- _DIRECTIONS_
The answer must be one number: how many lines below contain the word "neutral".

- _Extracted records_
##########
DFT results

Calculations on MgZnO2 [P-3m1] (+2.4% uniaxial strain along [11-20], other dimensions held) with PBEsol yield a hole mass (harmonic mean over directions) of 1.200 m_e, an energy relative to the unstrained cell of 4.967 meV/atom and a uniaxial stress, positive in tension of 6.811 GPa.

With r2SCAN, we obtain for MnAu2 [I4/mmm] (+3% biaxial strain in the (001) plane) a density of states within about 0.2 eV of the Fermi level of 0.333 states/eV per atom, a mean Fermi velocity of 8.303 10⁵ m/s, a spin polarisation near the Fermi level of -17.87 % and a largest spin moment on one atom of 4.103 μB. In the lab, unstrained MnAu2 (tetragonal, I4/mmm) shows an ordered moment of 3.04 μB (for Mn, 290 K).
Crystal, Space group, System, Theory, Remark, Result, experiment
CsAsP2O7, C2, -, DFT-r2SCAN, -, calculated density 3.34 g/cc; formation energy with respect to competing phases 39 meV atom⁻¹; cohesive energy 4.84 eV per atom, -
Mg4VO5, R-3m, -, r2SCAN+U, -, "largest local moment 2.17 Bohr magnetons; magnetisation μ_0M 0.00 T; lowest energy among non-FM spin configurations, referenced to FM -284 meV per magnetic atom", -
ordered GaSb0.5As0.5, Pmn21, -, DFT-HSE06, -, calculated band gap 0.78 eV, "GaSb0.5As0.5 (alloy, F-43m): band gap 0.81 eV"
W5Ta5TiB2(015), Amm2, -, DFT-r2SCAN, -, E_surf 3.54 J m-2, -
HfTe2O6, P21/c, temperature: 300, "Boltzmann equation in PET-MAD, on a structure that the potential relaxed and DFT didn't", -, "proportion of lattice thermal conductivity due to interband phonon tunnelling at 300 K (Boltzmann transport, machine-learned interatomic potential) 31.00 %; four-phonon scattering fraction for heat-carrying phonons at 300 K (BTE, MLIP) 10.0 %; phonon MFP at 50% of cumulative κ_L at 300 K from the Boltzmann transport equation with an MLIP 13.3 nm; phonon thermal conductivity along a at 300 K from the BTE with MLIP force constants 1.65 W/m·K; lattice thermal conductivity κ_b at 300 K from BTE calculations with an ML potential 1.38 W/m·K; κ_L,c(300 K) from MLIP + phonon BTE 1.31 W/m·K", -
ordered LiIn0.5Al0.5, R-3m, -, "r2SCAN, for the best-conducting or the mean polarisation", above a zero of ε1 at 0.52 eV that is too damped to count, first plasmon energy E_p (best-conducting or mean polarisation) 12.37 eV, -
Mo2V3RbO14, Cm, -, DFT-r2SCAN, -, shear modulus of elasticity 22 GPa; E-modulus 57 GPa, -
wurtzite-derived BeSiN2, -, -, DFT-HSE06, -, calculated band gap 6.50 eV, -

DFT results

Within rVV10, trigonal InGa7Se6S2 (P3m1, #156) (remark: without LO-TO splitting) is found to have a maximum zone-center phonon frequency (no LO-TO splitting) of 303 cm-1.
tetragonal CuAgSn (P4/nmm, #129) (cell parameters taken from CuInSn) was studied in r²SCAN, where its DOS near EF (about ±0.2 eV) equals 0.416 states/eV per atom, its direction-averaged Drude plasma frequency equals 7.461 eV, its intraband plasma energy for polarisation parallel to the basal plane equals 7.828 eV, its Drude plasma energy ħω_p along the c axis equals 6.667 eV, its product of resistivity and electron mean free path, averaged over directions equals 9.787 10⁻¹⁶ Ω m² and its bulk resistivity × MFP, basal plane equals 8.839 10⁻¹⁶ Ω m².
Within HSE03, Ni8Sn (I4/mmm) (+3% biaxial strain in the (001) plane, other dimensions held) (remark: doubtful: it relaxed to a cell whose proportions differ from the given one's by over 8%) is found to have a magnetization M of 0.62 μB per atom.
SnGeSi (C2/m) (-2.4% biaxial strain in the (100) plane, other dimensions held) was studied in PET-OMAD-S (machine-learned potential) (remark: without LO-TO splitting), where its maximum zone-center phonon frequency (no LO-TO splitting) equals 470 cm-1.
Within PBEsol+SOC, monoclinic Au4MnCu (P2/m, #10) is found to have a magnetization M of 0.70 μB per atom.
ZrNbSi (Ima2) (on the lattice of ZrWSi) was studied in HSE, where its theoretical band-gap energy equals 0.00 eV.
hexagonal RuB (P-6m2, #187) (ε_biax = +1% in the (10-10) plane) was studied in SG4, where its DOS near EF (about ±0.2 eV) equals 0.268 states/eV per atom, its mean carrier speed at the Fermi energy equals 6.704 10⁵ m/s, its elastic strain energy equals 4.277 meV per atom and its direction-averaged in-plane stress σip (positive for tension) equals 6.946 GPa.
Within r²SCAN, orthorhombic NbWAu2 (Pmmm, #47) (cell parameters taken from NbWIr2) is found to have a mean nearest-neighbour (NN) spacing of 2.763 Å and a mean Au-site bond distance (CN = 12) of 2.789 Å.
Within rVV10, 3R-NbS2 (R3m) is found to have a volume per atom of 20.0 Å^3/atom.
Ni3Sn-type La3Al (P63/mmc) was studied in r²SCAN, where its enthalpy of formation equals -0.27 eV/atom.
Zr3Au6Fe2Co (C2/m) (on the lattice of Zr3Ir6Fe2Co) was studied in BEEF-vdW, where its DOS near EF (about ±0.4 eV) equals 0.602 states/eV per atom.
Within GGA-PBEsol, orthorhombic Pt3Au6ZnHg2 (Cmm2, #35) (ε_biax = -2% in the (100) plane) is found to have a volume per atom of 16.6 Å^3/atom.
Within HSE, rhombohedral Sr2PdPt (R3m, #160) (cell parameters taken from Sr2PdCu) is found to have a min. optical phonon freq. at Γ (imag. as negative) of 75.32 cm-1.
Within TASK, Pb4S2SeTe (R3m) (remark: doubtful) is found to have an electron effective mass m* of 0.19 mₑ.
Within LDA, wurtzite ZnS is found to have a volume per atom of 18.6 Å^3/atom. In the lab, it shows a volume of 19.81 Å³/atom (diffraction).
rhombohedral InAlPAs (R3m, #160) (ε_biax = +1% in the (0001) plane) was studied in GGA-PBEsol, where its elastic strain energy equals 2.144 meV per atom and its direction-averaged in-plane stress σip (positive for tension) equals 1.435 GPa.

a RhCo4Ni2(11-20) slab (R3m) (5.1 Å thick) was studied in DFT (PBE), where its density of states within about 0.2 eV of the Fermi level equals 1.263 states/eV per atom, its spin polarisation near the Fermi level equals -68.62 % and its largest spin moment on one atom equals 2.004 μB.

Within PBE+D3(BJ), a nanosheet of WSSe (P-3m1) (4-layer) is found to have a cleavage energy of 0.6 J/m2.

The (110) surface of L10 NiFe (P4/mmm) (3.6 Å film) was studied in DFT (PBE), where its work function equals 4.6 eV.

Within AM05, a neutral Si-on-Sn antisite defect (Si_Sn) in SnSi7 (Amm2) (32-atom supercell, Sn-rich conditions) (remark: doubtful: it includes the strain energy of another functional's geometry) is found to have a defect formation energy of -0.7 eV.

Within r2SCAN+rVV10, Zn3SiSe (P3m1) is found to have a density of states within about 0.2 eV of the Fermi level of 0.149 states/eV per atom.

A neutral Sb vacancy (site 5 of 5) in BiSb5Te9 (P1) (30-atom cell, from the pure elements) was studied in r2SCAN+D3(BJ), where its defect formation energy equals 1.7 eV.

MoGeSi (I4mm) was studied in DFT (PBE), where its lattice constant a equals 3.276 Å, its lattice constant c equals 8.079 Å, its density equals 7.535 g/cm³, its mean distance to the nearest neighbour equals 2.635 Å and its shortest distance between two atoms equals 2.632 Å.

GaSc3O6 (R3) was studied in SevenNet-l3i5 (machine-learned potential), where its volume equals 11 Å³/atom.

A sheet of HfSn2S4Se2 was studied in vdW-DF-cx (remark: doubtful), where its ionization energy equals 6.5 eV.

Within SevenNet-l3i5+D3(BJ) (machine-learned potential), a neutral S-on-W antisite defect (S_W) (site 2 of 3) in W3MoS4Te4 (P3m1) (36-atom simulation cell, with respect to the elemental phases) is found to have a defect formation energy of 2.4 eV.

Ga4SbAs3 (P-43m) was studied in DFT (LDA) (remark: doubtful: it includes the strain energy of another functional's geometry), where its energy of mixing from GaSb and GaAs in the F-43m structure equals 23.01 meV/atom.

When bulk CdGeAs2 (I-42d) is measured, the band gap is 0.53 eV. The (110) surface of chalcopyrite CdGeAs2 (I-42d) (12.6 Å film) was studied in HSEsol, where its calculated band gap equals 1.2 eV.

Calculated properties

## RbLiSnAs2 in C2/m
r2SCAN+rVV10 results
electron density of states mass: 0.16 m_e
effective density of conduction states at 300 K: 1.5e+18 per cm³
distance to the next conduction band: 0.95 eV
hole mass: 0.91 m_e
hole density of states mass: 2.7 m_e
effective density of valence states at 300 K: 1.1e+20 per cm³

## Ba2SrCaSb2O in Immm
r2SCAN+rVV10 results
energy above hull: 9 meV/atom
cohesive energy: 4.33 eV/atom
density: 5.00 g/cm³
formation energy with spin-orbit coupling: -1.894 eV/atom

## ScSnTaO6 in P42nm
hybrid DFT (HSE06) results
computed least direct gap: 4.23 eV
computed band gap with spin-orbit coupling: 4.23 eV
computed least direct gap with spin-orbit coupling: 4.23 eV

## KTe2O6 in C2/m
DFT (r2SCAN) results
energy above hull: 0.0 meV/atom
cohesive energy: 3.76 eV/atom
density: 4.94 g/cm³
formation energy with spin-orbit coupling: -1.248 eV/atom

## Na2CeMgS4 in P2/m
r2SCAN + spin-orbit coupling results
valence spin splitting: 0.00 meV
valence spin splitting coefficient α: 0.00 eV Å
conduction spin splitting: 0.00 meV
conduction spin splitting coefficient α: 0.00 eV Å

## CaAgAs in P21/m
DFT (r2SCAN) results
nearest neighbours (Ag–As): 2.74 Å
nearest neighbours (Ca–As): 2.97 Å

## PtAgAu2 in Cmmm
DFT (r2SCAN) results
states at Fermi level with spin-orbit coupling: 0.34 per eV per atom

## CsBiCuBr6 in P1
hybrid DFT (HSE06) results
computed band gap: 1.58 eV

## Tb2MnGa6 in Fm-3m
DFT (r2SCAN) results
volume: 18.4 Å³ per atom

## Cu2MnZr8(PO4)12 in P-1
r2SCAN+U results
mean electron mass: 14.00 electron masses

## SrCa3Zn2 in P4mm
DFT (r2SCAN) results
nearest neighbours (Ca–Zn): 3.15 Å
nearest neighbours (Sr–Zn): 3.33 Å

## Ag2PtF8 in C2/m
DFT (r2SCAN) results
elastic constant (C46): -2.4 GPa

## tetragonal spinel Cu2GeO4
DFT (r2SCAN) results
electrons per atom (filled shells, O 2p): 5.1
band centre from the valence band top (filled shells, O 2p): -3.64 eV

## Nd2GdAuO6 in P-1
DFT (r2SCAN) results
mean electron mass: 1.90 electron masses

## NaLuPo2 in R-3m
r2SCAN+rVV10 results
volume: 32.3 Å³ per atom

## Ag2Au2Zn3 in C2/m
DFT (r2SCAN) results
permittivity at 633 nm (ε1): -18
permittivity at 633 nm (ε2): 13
##########
- _EXERCISE SOLUTION_
3